In a speech delivered last night at the fourth lecture in the Teagasc/RDS series, Prof Godfery outlined some of the key challenges facing the global food system, examined the topical area of sustainable intensification and addressed some of the issues for science and technology in food production.
According to the professor, the main challenge in agriculture is well documented in that by mid century, the population of the planet will be around 10 billion. “It’s not only that we will have more people to feed but those people are going to be richer and will demand a richer diet that we enjoy in the rich world.
“We are going to see more people, more mouths to feed and richer people coming out of poverty demanding a diet that takes more resources to produce at exactly the same time we are going to see increasing threats to supply.”
He stressed areas such as the global water crisis, increased competition for land, land degradation, Climate change and human amplification (the way we govern the food system amplifies the problems) will threaten global food supply.
He also noted a billion people go to bed hungry at night.
“The problem isn’t that there is not enough food in these countries, it is that they cannot afford the food. There are also a billion people and over that are overnourished. We have to look at the food system in its entirety, ‘a single food system’ not just at specific areas. How we produce food is the single greatest component of how humanity affects its diet and how we produce food is literally unsustainable.”
In this regard, he cited issues with agriculture’s use of water, soil degradation, green house gas emissions, and pollution and over exploited fisheries.
Prof Godfary introduced the idea of sustainable intensification to the audience as a potential way to address some of the many challenges facing agriculture. “We have to increase the amounts of production but we have to start doing it in a particular way that means higher yields with simultaneously reducing the environmental waste and damage.”
He stressed to make it work action is needed on all fronts saying, “it’s not an excuse not to have difficult conversations about our diet and the amount of food we waste and to look at some of the ludicrous governance of the food system.
“It should not be described as a protectionist silver bullet nor special pleading by the agricultural sector.”

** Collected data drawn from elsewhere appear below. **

DFT results

p-chloranil (C6Cl4O2), +4.5% biaxial strain parallel to (001), zero out-of-plane strain by HSE06+D3 => calculated VBM–CBM gap 2.68 eV
Sr3SiO (Imma), -0.5% biaxial strain in the (100) plane by GGA-PBEsol => energy relative to the unstrained structure 0.493 meV atom⁻¹, half-trace of the in-plane stress tensor (compression negative) -0.602 GPa
AlTaGe (No. 107), same cell size and shape as WAlGe by GGA-PBEsol => calculated VBM–CBM gap 0.00 eV
Mo3CrV8 (No. 12), +0.5% equibiaxial strain in (100) by r2SCAN meta-GGA => distance from V to its farthest first-shell neighbor 3.081 Å, lattice strain perpendicular to the (100) planes -0.508 %
Ga5BP4Sb2 (No. 25) by r2SCAN meta-GGA => ΔHf -0.20 eV atom⁻¹
Ti4GeN2 (Cmcm) by GGA-PBEsol => atomic volume 12.1 A^3/atom
RhLiCs2F6 (No. 164) by EV93 (remark: doubtful) => electron effective mass 7.43 m_e
ZnMnSc6N2 (No. 155) by MS-PBEl => magnetization M 0.43 Bohr magnetons per atom
A15 W, uniaxially strained by -1% along [110] by spline MEAM (force field) => energy relative to the unstrained structure 1.086 meV atom⁻¹, stress along the uniaxial loading direction (positive for tension) -2.211 GPa
PbGe11Si2 (No. 160) by PET-OMat-S (machine-learned potential) (remark: without LO-TO splitting) => top zone-centre optical mode 378 cm⁻¹
ordered Cs2SeTe0.5S1.5 (No. 9), P1 atomic arrangement with 62% mixed pairs by PET-MAD-S 1.6 (machine-learned potential) (remark: doubtful: a label or description may not fit the structure that was computed) => energy relative to the P1 ordering with 75% unlike pairs -4.197 meV atom⁻¹
Ga6NP5 (No. 156), -1% equibiaxial strain in (0001) by r2SCAN meta-GGA => lattice strain perpendicular to the (0001) planes 0.456 %
BaSrFeSbO6 (F-43m) by DFT-LDA (remark: doubtful: it includes the strain energy of another functional's geometry) => ΔHf -2.41 eV atom⁻¹
CoIr9Ru2 (No. 123) by GGA-PBEsol (remark: doubtful) => magnetization M 0.05 Bohr magnetons per atom
Li3NbSeTe3 (R3m) by GGA-PBEsol => atomic volume 33.0 A^3/atom
Cu4MgCaSr2Sb4 (No. 12), +0.5% equibiaxial strain in (001) by r2SCAN meta-GGA => mean density of states in a window of roughly ±0.4 eV centred on EF 0.090 states/eV per atom, energy relative to the unstrained structure 0.398 meV atom⁻¹, half-trace of the in-plane stress tensor (compression negative) 0.538 GPa
CdSe (R3m) by PET-MAD-S 1.6 (machine-learned potential) => bulk modulus 48 GPa [observed: CdSe (P63mc): bulk modulus = 55 GPa]
δ′-Ti2N (I41/amd), -1.2% uniaxial strain along [001] by PET-MAD-S 1.6 (machine-learned potential) => energy relative to the unstrained structure 1.584 meV atom⁻¹, stress along the uniaxial loading direction (positive for tension) -3.241 GPa
PdPt5 (C2/m) by GGA-PBEsol => mean density of states in a window of roughly ±0.2 eV centred on EF 1.788 states/eV per atom
Cd2MgSSe2 (No. 156) by BEEF-vdW (remark: doubtful: the gap is so narrow that the bands may be inverted) => hole eff. mass (directional harmonic avg.) 0.593 m_e
C2H3P (Cmc21), at 4.5 GPa by vdW-DF3-opt2 => atomic volume 9.8 A^3/atom
NbLu2NaO6 (No. 146), R3 atomic arrangement with 75% mixed pairs by MS-B86bl (remark: doubtful: it includes the strain energy of another functional's geometry) => energy relative to the R3 ordering with 100% unlike pairs -11.62 meV atom⁻¹
alpha-Cr, +1% equibiaxial strain in (001) by MEAM (force field) => atomic volume 12.1 A^3/atom [observed: unstrained Cr (Im-3m): volume = 11.99 Å³/atom (diffraction)]
NbO (No. 221), uniaxially strained by +1.5% along [111] by LDA (VWN) => calculated VBM–CBM gap 0.00 eV [observed: unstrained NbO (NaCl type, Pm-3m): band gap = 0 eV (a metal, no gap)]
1T-PtSe2 (P-3m1), +1.5% biaxial strain in the (0001) plane by rev-vdW-DF2 => mean density of states in a window of roughly ±0.2 eV centred on EF 0.286 states/eV per atom, avg. Fermi velocity vF 4.537 10⁵ m/s, energy relative to the unstrained structure 5.003 meV atom⁻¹, half-trace of the in-plane stress tensor (compression negative) 2.587 GPa
SnIn2MgN4 (No. 25) by GGA-PBEsol => atomic volume 14.1 A^3/atom
ordered Sr0.5Ba0.5HfO3 (No. 123) by r2SCAN meta-GGA => calculated VBM–CBM gap 4.25 eV
Al2TiSc3O9 (No. 164) by MACE-MPA-0 (machine-learned potential) => minimum optical phonon frequency ω_min at the Γ point (imaginary modes negative) -317.9 cm⁻¹
In3Ra2BaSi3H3 (No. 146) by r2SCAN meta-GGA => elastic stiffness constant C13 21.41 GPa, elastic stiffness constant C33 57.72 GPa, elastic stiffness constant C44 34.40 GPa, ν (Hill average) 0.201, longitudinal wave velocity of the polycrystalline aggregate 3.906 km s⁻¹, isotropic aggregate VS 2.388 km s⁻¹
NiZn7Pt (No. 42) by HSE06 hybrid DFT => mean density of states in a window of roughly ±0.2 eV centred on EF 0.250 states/eV per atom
Ge2Bi2Se5, 2D sheet by r2SCAN meta-GGA (remark: doubtful) => hole eff. mass (directional harmonic avg.) 1.026 m_e
ordered Ge0.875Si0.125 (No. 115), uniaxially strained by +1% along [100] by PET-OMAD-S (machine-learned potential) => atomic volume 22.5 A^3/atom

He noted that if one wants to produce more food there are only two options either, bringing more food into agriculture or producing more food from the land currently in agriculture. “I argue for the latter,” he said.
Prof Godfary also argued sustainable intensification does not mean “business-as usual with marginal improvements in environmental impact…it’s a genuinely radical concept if taken seriously with overall yield growth but with some local reductions and some land sparing”.
He noted there is the potential to produce more from existing knowledge and noted that the yield gap between countries needs to be closed. “Investment in agriculture works,” he declared matter-of-factly and cited Ireland as a leading example of agri innovation.
In his conclusion Prof Godfary observed: “We need to reverse the drop of investment in agricultural science. If we fail on food we fail on everything.”